2. The fulness of the truth is intimated. “Two tables, and they were written on both their sides.” The whole truth needed to teach us our duty to God and man. Ten commandments seem few, but in them we have the great laws of the moral universe, and one such law properly understood explains a wide range of life, as the knowledge of one of the great laws of nature explains much phenomena.
3. The authority of the truth, Exodus 32:16. “Written with the finger of God.” This gift of the tables of testimony was God’s grandest gift to Israel. The source of light and purity and gladness (Psalms 19:7; Romans 3:1). The truth is God’s grandest gift to the world. And when Christ declared unto us more fully the grand truths of the spiritual universe, He imparted to us the choicest blessings of heaven. What the sunshine is to the natural world—that is the law of Moses, and the exposition of that law in Christ, to the moral world.
II. The truth lost, Exodus 32:19. Moses brake the tables of the law, because of the sin of the people. His was a righteous anger, and his action forcibly pictures the fact that in unbelief and sin we lose the truth.
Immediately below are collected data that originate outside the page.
| 88.62 | A | 89.37 | 87.94 | 4.94 ± 0.10 | 0.67 | Br 74%, Y 23% |
| 89.92 | A | 90.55 | 89.34 | 4.21 ± 0.01 | 0.56 | Br 79%, Y 18% |
| 92.29 | A | 92.98 | 91.69 | 4.47 ± 0.15 | 0.58 | Br 74%, Y 17% |
| 92.94 | A | 93.71 | 92.26 | 5.02 ± 0.15 | 0.65 | Br 82% |
| 93.88 | A | 94.55 | 93.26 | 4.48 ± 0.02 | 0.57 | Br 73%, Y 18% |
| 95.17 | A | 95.87 | 94.52 | 4.69 ± 0.01 | 0.59 | Br 78%, Y 15% |
| 95.93 | A | 96.60 | 95.30 | 4.52 ± 0.02 | 0.57 | Br 64%, Y 16% |
| 96.99 | A | 97.60 | 96.43 | 4.06 ± 0.10 | 0.50 | Br 71%, Y 21% |
| 97.80 | A | 98.59 | 97.05 | 5.31 ± 0.05 | 0.65 | Br 73%, Y 18% |
| 99.11 | A | 99.88 | 98.38 | 5.21 ± 0.01 | 0.63 | Br 75%, Y 17% |
| 99.28 | A | 99.87 | 98.75 | 3.88 ± 0.05 | 0.47 | Br 78%, Y 16% |
| 99.77 | A | 100.56 | 99.01 | 5.38 ± 0.06 | 0.65 | Br 75% |
| 101.46 | A | 102.22 | 100.74 | 5.13 ± 0.02 | 0.61 | Br 78%, Y 17% |
| 101.66 | A | 102.43 | 100.93 | 5.20 ± 0.05 | 0.61 | Br 55%, Ag 18% |
| 114.91 | A | 114.20 | 115.58 | -4.80 ± 0.02 | -0.50 | Br 62%, Ag 34% |
| 118.00 | A | 119.51 | 116.53 | 10.30 ± 0.19 | 1.05 | Br 54%, K 43% |
| 119.47 | A | 120.15 | 118.81 | 4.66 ± 0.11 | 0.47 | Br 92% |
| 120.58 | A | 121.90 | 119.31 | 8.96 ± 0.14 | 0.89 | Br 58%, K 37% |
| 122.19 | A | 123.11 | 121.27 | 6.36 ± 0.17 | 0.63 | Br 87% |
| 122.42 | A | 123.12 | 121.74 | 4.75 ± 0.12 | 0.47 | Br 84% |
| 123.72 | A | 124.20 | 123.24 | 3.32 ± 0.09 | 0.32 | Br 97% |
| 124.20 | A | 124.77 | 123.64 | 3.93 ± 0.14 | 0.38 | Br 94% |
| 124.44 | A | 124.94 | 123.95 | 3.46 ± 0.11 | 0.33 | Br 96% |
| 125.03 | A | 125.53 | 124.54 | 3.44 ± 0.10 | 0.33 | Br 96% |
| 125.69 | A | 126.38 | 125.01 | 4.76 ± 0.16 | 0.46 | Br 95% |
| 126.06 | A | 126.67 | 125.45 | 4.21 ± 0.12 | 0.40 | Br 95% |
| 127.63 | A | 128.24 | 127.02 | 4.21 ± 0.11 | 0.40 | Br 96% |
| 127.83 | A | 128.60 | 127.06 | 5.34 ± 0.16 | 0.50 | Br 96% |
| 128.40 | A | 129.10 | 127.72 | 4.78 ± 0.12 | 0.45 | Br 96% |
| 128.95 | A | 129.77 | 128.15 | 5.61 ± 0.15 | 0.52 | Br 98% |
| 129.94 | A | 130.73 | 129.17 | 5.43 ± 0.13 | 0.50 | Br 93% |
| 130.27 | A | 131.17 | 129.39 | 6.18 ± 0.14 | 0.57 | Br 92% |
| 130.84 | A | 131.64 | 130.04 | 5.58 ± 0.15 | 0.51 | Br 97% |
| 132.21 | A | 132.92 | 131.51 | 4.89 ± 0.12 | 0.44 | Br 96% |
| 133.10 | A | 133.97 | 132.25 | 5.97 ± 0.13 | 0.54 | Br 92% |
| 134.25 | A | 135.22 | 133.31 | 6.62 ± 0.14 | 0.59 | Br 97% |
| 134.76 | A | 135.68 | 133.86 | 6.29 ± 0.15 | 0.56 | Br 94% |
| 135.31 | A | 136.17 | 134.47 | 5.89 ± 0.16 | 0.52 | Br 95% |
| 136.16 | A | 137.04 | 135.30 | 6.03 ± 0.13 | 0.53 | Br 96% |
| 136.77 | A | 137.59 | 135.99 | 5.54 ± 0.10 | 0.49 | Br 93% |
| 138.53 | A | 139.41 | 137.66 | 6.07 ± 0.15 | 0.53 | Br 96% |
| 139.16 | A | 140.02 | 138.33 | 5.86 ± 0.11 | 0.51 | Br 96% |
| 141.08 | A | 142.20 | 139.99 | 7.66 ± 0.12 | 0.65 | Br 98% |
| 144.83 | A | 145.85 | 143.83 | 6.99 ± 0.17 | 0.58 | Br 73%, Ag 19% |
| 150.54 | A | 152.35 | 148.74 | 12.52 ± 0.35 | 1.00 | K 56%, Br 41% |
| 152.91 | A | 153.90 | 151.95 | 6.75 ± 0.13 | 0.53 | Br 82% |
| 153.27 | A | 154.11 | 152.46 | 5.70 ± 0.11 | 0.45 | Br 91% |
| 154.15 | A | 155.03 | 153.30 | 5.98 ± 0.11 | 0.47 | Br 88% |
| 154.89 | A | 155.98 | 153.80 | 7.56 ± 0.22 | 0.59 | Br 73%, Y 15% |
| 155.72 | A | 156.48 | 154.97 | 5.23 ± 0.13 | 0.40 | Br 86% |
| 156.12 | A | 156.89 | 155.36 | 5.29 ± 0.14 | 0.41 | Br 94% |
| 156.90 | A | 157.59 | 156.22 | 4.76 ± 0.12 | 0.36 | Br 92% |
| 157.21 | A | 158.30 | 156.13 | 7.54 ± 0.20 | 0.58 | Br 75%, K 17% |
| 157.69 | A | 158.84 | 156.56 | 7.91 ± 0.17 | 0.60 | Br 80% |
| 158.18 | A | 158.96 | 157.42 | 5.35 ± 0.15 | 0.41 | Br 84% |
| 158.97 | A | 159.87 | 158.10 | 6.15 ± 0.14 | 0.47 | Br 92% |
| 160.05 | A | 160.98 | 159.12 | 6.43 ± 0.19 | 0.48 | Br 77%, Y 16% |
| 160.76 | A | 161.73 | 159.81 | 6.63 ± 0.18 | 0.50 | Br 86% |
| 161.67 | A | 162.84 | 160.51 | 8.08 ± 0.26 | 0.60 | Br 64%, Y 19%, K 16% |
| 161.84 | A | 163.34 | 160.35 | 10.37 ± 0.33 | 0.77 | Br 49%, K 27%, Y 24% |
| 163.50 | A | 164.99 | 162.00 | 10.38 ± 0.35 | 0.76 | Br 45%, K 31%, Y 24% |
| 164.92 | A | 166.35 | 163.51 | 9.86 ± 0.30 | 0.72 | Br 59%, K 33% |
| 165.72 | A | 166.85 | 164.58 | 7.87 ± 0.27 | 0.57 | Br 62%, Y 22%, K 16% |
| 169.00 | A | 169.80 | 168.18 | 5.62 ± 0.22 | 0.40 | Br 50%, Y 43% |
| 171.03 | A | 171.82 | 170.22 | 5.54 ± 0.22 | 0.39 | Y 49%, Br 49% |
| 173.50 | A | 174.20 | 172.79 | 4.89 ± 0.18 | 0.34 | Br 51%, Y 48% |
| 175.10 | A | 175.95 | 174.24 | 5.93 ± 0.22 | 0.41 | Y 52%, Br 47% |
| 176.12 | A | 176.89 | 175.34 | 5.38 ± 0.20 | 0.37 | Y 50%, Br 48% |
| 179.25 | A | 180.08 | 178.42 | 5.75 ± 0.21 | 0.39 | Y 53%, Br 44% |
| 180.60 | A | 181.15 | 180.03 | 3.90 ± 0.18 | 0.26 | Y 53%, Br 43% |
| 181.78 | A | 182.65 | 180.91 | 6.06 ± 0.22 | 0.40 | Y 52%, Br 47% |
| 182.90 | A | 183.95 | 181.84 | 7.31 ± 0.24 | 0.48 | Y 49%, Br 42% |
| 186.73 | A | 187.62 | 185.83 | 6.22 ± 0.25 | 0.40 | Br 50%, Y 47% |
| 187.48 | A | 188.14 | 186.81 | 4.60 ± 0.19 | 0.29 | Y 52%, Br 46% |
| 188.93 | A | 190.00 | 187.86 | 7.41 ± 0.28 | 0.47 | Br 54%, Y 43% |
| 191.70 | A | 192.52 | 190.86 | 5.73 ± 0.26 | 0.36 | Br 63%, Y 35% |
| 193.83 | A | 194.77 | 192.88 | 6.57 ± 0.26 | 0.41 | Y 52%, Br 47% |
| 197.73 | A | 198.50 | 196.94 | 5.37 ± 0.27 | 0.33 | Br 73%, Y 26% |
| 198.85 | A | 199.54 | 198.14 | 4.85 ± 0.22 | 0.29 | Y 58%, Br 40% |
| 202.70 | A | 203.49 | 201.89 | 5.55 ± 0.23 | 0.33 | Y 53%, Br 47% |
| 203.75 | A | 204.63 | 202.86 | 6.13 ± 0.26 | 0.36 | Y 53%, Br 45% |
| 205.56 | A | 206.42 | 204.71 | 5.93 ± 0.21 | 0.35 | Y 62%, Br 37% |
| 207.39 | A | 208.00 | 206.76 | 4.28 ± 0.18 | 0.25 | Y 64%, Br 35% |
| 209.52 | A | 210.32 | 208.70 | 5.63 ± 0.22 | 0.32 | Y 62%, Br 37% |
| 210.51 | A | 211.33 | 209.68 | 5.72 ± 0.23 | 0.33 | Y 59%, Br 40% |
| 210.70 | A | 211.42 | 209.96 | 5.06 ± 0.21 | 0.29 | Y 63%, Br 37% |
| 212.09 | A | 212.87 | 211.29 | 5.48 ± 0.27 | 0.31 | Y 65%, Br 35% |
| 212.82 | A | 213.42 | 212.20 | 4.24 ± 0.19 | 0.24 | Y 63%, Br 36% |
| 214.72 | A | 215.40 | 214.03 | 4.73 ± 0.20 | 0.27 | Y 68%, Br 32% |
| 214.83 | A | 215.65 | 214.01 | 5.68 ± 0.21 | 0.32 | Y 67%, Br 32% |
| 216.36 | A | 217.10 | 215.62 | 5.16 ± 0.20 | 0.29 | Y 66%, Br 33% |
| 220.30 | A | 221.10 | 219.50 | 5.55 ± 0.23 | 0.30 | Y 66%, Br 33% |
| 222.88 | A | 223.73 | 222.02 | 5.95 ± 0.21 | 0.32 | Y 67%, Br 32% |
| 223.02 | A | 223.76 | 222.27 | 5.17 ± 0.21 | 0.28 | Y 67%, Br 33% |
| 224.40 | A | 225.34 | 223.45 | 6.57 ± 0.24 | 0.35 | Y 69%, Br 30% |
| 225.97 | A | 226.77 | 225.17 | 5.55 ± 0.21 | 0.30 | Y 66%, Br 33% |
| 228.90 | A | 229.82 | 227.96 | 6.44 ± 0.26 | 0.34 | Y 63%, Br 34% |
| 232.53 | A | 233.41 | 231.64 | 6.11 ± 0.24 | 0.32 | Y 68%, Br 32% |
| 236.21 | A | 236.93 | 235.48 | 5.03 ± 0.26 | 0.26 | Br 57%, Au 35%; stretches Au–Br |
| 246.49 | A | 247.79 | 245.15 | 9.17 ± 0.49 | 0.45 | Br 59%, Au 38%; stretches Au–Br |

The slope with pressure (top) and the Grüneisen parameter (bottom) of each mode at Γ of ordering F2-1 (P1). An error bar is half the difference between the slopes from squeezing and from stretching.

The error bars are numerical, and rounded up. They leave out the functional's own error, which is usually the larger, and all effects of temperature.

```
Our DFT code, r²SCAN+rVV10, the forces in the squeezed cell: 60 atoms (P1 at rest), 2×2×2 k-points, 500 eV, 4 s (median of 361 runs) on one NVIDIA H100 GPU
Our DFT code, r²SCAN+rVV10, the forces in the stretched cell: 60 atoms (P1 at rest), 2×2×2 k-points, 500 eV, 4 s (median of 361 runs) on one NVIDIA H100 GPU
```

1. Sin sometimes leads God to take away from a people the revelation of Himself. There is a famine of the word of God.
2. Sin always blinds men to the knowledge of the highest truth. Let us open the windows of our soul to the light of God’s truth, and let us carefully preserve that truth. We see nations who have lost the truth; we see Churches; we see individuals. That the truth may not be lost to us, let us live in purity, let us obey all its directions. If we lose the tables of the law we lose the foundation stones of empire, of Churches, of character.
ILLUSTRATIONS
BY
REV. WILLIAM ADAMSON
Idol-Idiosyncrasy. Exodus 32:1.
(1.) Material idolatry has passed away among civilised nations in its literal import. As Macmillan says, the old worship of stocks and stones is now impossible among a professedly Christian people. But although the outward mode has passed away, the essence of the temptation remains the same. Human society is changed, but human nature is unchanged. The impulse which led Israel to seek the golden calf is as strong as ever, and images are set up and worshipped now as fantastic as any pagan fetish or joss. For what is idolatry! Is it not in its essence the lowering of the idea of God and of God’s nature, and the exaltation of a dead image above a man’s own living spirit! Is not an idol whatever is loved more than God, whatever is depended upon for happiness and help independent of God?
(2.) Sooner or later, as Moses pounded the calf and gave the Israelites the dust to drink in punishment of their idolatry, will all such moral idolaters have to drink the dust of their idols. Our sin will become our punishment, our idols our scourges. God is a jealous God, and every soul that turns aside from His love to the lying vanities of the world must drink the bitter water of jealousy, filled with the dust of the bruised and mutilated idols of spiritual idolatry: “This shall ye have at My hand, ye shall lie down in sorrow.”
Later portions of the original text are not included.